Speaking to reporters Friday, spokesman Jay Carney suggested there would be no new policy in the wake of this shooting.
“The president believes we need to take common sense measures that protect the Second Amendment rights of Americans while ensuring that those who should not have guns under existing laws do not get them,” he said. “And there has been progress in that regard in terms of improving the volume and quality of information in background checks.”
The candidates’ positions on gun control, which has been a back burner issue for years now, also seem unlikely to change.
“I’m not going to take away your guns,” Obama promised in September 2008. However, he advocated closing the loophole that allows for gun purchases without background checks at gun shows and for reinstating the assault weapons ban.
The president signed bills allowing guns in national parks and on Amtrak. He has not pushed for the reinstatement of the assault weapons ban — and Attorney General Eric Holder was reportedly chastised for suggesting he would. Nor has he moved towards closing the gun-show loophole.

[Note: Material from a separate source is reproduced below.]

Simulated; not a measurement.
{"material": "amorphous Ge₃₀In₁₈Te₅₂", "nominal_atomic_percent": {"Ge": 30.0, "In": 18.0, "Te": 52.0}, "how_its_cells_were_made": "A learned potential (a NEP) cooled 6 melts of about 100 atoms (starting temperature 1200 K) at 0.7 to 2.1 K/ps, under 0.3 GPa, and another, PET-MAD, annealed them. VASP, in r²SCAN+rVV10 without spin, then relaxed each glass's atoms and volume at 0 K. The melts were cooled under a load, which was chosen to bring six trial glasses near their measured densities. So fast a quench leaves more disorder than a real glass has, and the composition may really crystallise or unmix.", "cell": "Number 5 of 6. One cell's values scatter about the glass's.", "atoms_in_the_cell": {"Ge": 30, "In": 18, "Te": 52}, "structure": {"method": "A learned potential's quench, last relaxed in r²SCAN+rVV10 by our DFT code.", "cubic_cell_side_angstrom": 14.684, "positions_angstrom": {"Ge": [[8.13, 4.84, 1.15], [9.37, 7.74, 5.43], [4.1, 6.61, 3.69], [9.72, 8.12, 7.97], [6.4, 10.47, 11.23], [1.88, 6.99, 7.11], [13.73, 11.4, 5.93], [10.59, 0.44, 3.13], [9.14, 10.25, 11.52], [2.93, 11.05, 6.78], [12.17, 7.23, 13.57], [9.88, 8.19, 12.86], [3.0, 12.72, 11.26], [2.35, 5.54, 5.03], [12.94, 3.22, 1.27], [8.12, 13.63, 13.98], [4.33, 1.9, 12.44], [2.99, 13.54, 6.3], [14.32, 8.57, 13.27], [2.96, 8.5, 10.24], [5.54, 8.64, 6.72], [1.98, 1.57, 13.09], [2.95, 9.76, 13.76], [4.62, 2.89, 2.01], [10.69, 9.91, 9.44], [12.65, 1.36, 11.54], [7.12, 3.97, 13.53], [9.23, 6.98, 2.28], [2.65, 4.48, 9.79], [2.52, 13.64, 3.84]], "In": [[3.89, 2.38, 8.14], [13.4, 5.98, 5.43], [13.63, 14.5, 5.41], [14.4, 13.88, 1.48], [11.22, 14.08, 8.15], [9.81, 0.86, 0.47], [6.27, 11.61, 3.32], [3.7, 12.03, 0.51], [10.35, 10.94, 1.08], [2.66, 5.52, 13.83], [9.98, 2.84, 6.43], [6.51, 12.66, 7.68], [12.86, 8.85, 2.69], [10.02, 4.68, 11.14], [6.23, 4.09, 5.33], [0.94, 13.65, 9.69], [7.39, 1.39, 9.64], [13.25, 6.38, 9.86]], "Te": [[7.39, 2.94, 2.97], [0.59, 11.09, 8.1], [14.35, 8.7, 5.06], [10.25, 12.14, 13.03], [1.62, 13.76, 13.76], [8.84, 2.25, 11.92], [4.15, 6.19, 8.34], [5.92, 1.57, 14.49], [1.37, 6.51, 11.3], [12.89, 13.49, 10.56], [11.9, 2.15, 8.37], [10.36, 3.65, 0.26], [12.93, 9.11, 10.44], [4.84, 5.64, 1.31], [6.57, 6.87, 4.74], [8.52, 8.79, 0.37], [0.4, 5.08, 3.35], [4.84, 8.41, 12.32], [12.62, 4.88, 12.28], [12.11, 12.88, 2.98], [13.3, 10.41, 0.38], [8.36, 12.85, 1.93], [5.34, 0.11, 6.29], [11.24, 11.36, 7.14], [0.05, 5.01, 7.79], [8.57, 13.49, 9.44], [7.25, 8.18, 8.81], [4.62, 4.41, 11.77], [5.8, 12.32, 13.14], [10.51, 9.77, 3.95], [0.99, 0.98, 3.35], [3.33, 9.08, 3.61], [11.85, 6.48, 1.45], [1.39, 10.49, 11.7], [3.56, 3.21, 5.07], [0.56, 2.1, 10.97], [1.51, 7.85, 0.45], [5.31, 9.51, 1.73], [9.38, 0.18, 5.49], [4.78, 13.93, 2.54], [10.66, 5.33, 4.87], [1.34, 11.68, 2.52], [4.39, 11.35, 9.07], [1.64, 3.17, 0.38], [8.1, 6.42, 12.09], [7.52, 3.64, 7.83], [7.26, 10.67, 5.78], [12.38, 2.28, 3.81], [4.85, 0.37, 10.39], [12.75, 0.85, 14.42], [1.37, 0.64, 7.38], [10.69, 5.72, 8.63]]}}, "density": {"method": "The volume that VASP's r²SCAN+rVV10 gave after the learned potential's quench.", "known_error": "It was about 4% under the measured density in 32 chalcogenide glasses and films.", "g_per_cm3": 5.71}, "thermal_conductivity": {"method": "Calculated by the harmonic theory of Allen and Feldman, in r²SCAN+rVV10 without spin, by our plane-wave PAW DFT code. That relaxed the cell's atoms again at its volume, to 0.003 eV/Å, and found its force constants by perturbation theory, at 300 eV and Γ. They were interpolated to 4×4×4 wavevectors. The long-ranged forces of the Born charges are left out in this cell, where the filled and empty levels at that k-point, which may be a defect's, lie within 0.5 eV, and the levels there are smeared by 0.05 eV. A mode's diffusivity sums its couplings to the others by the heat flux, and we gave that sum's delta function a Gaussian's standard deviation of 0.32 meV, which is four spacings of the lower half of the modes. The modes have Bose–Einstein statistics, and the structure is frozen at every temperature. Anharmonicity, the long free paths of sound waves, any electrons' heat and a film's interfaces are left out.", "known_error": "It usually reads low, and it failed its check on changes. For about 35 chalcogenide glasses and films at room temperature, it gave a median of about 0.75 of the measured value, and 0.6 to 1.15 for eight in ten. Most bulk selenides read about 0.7, as did Ge₂Sb₂Te₅, the best-measured film, while one laboratory's films and two Te-rich glasses mostly read high. It followed the changes among bulk Ge–Ga–Se glasses, but among like tellurides it did worse than assuming none. Other temperatures are unchecked, and many such glasses soften or crystallise below 600 K.", "cautions": ["Some of these results are doubtful; see the notes after them."], "at_300_k_w_per_m_k": 0.165, "along_x_y_and_z_at_300_k_w_per_m_k": [0.16, 0.156, 0.179], "by_temperature_w_per_m_k": {"100 K": 0.154, "150 K": 0.161, "200 K": 0.163, "250 K": 0.164, "300 K": 0.165, "400 K": 0.166, "500 K": 0.166, "600 K": 0.166}, "notes_on_the_results": {"cautions": ["In this cell, some interpolated modes away from Γ are imaginary, and are left out."]}}, "notes_on_the_results": {"remarks": ["2 of the 6 melts showed Bragg peaks at first, and ended amorphous only when cooled again, faster."]}, "run_times": ["r²SCAN+rVV10 relaxation, perturbation theory and Allen–Feldman sums in our DFT code (100 atoms): 1,077 s on 16 vCPUs (AMD EPYC)."]}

In his remarks after the 2011 shooting in Tucson, Arizona, Obama barely mentioned gun control, and it did not come up in his State of the Union weeks later. That March, Obama wrote an Arizona Daily Star op-ed calling for better background checks. But the tragedy did not inspire serious gun-control initiatives.
Yet the National Rifle Association is still ardently anti-Obama and gun enthusiasts still view him very negatively.
Former Massachusetts governor Mitt Romney has actually been more active than Obama on gun control — albeit during his time in Massachusetts. Since leaving office, he has moved away from those positions.
While running for Senate in Massachusetts in 1994, Romney supported background checks and a ban on some assault weapons. “That’s not going to make me the hero of the NRA,” he said. Running for governor in 2002, he said, “We do have tough gun laws in Massachusetts — I support them. I won’t chip away at them. I believe they help protect us, and provide for our safety.”
As governor, in 2004, signed an assault-weapons ban in the state. However, that law won support from some gun-rights advocates by making it easier to get and renew a firearms license. Romney also raised the state’s gun-registration fee from $25 to $75.
Romney joined the National Rifle Association in 2006, a few months before launching his first presidential bid. “I’m a member of the NRA and believe firmly in the right to bear arms,” he said in 2007.
Pressed by NBC’s Tim Russert on the issue that year, he said, “I support Second Amendment rights, but I don’t line up 100 percent with the NRA. They take some positions that are different than mine.” He continued to support the assault-weapons ban, reaffirming that position in a 2008 debate.
However, in a subsequent interview with conservative bloggers, Romney said, “I don’t support any gun control legislation, the effort for a new assault weapons ban, with a ban on semi-automatic weapons, is something I would oppose. There’s no new legislation that I’m aware of or have heard of that I would support.”
Romney’s position has not changed notably since. In a recent speech to the NRA, he said, “We need a president who will enforce current laws, not create new ones that only serve to burden lawful gun owners.” He suggested that in a second term, Obama would do more to restrict gun rights.
But neither candidate seems poised to change current gun policy. Just as public opinion on gun control does not shift in the wake of such tragedies, both Romney and Obama are likely to play it safe.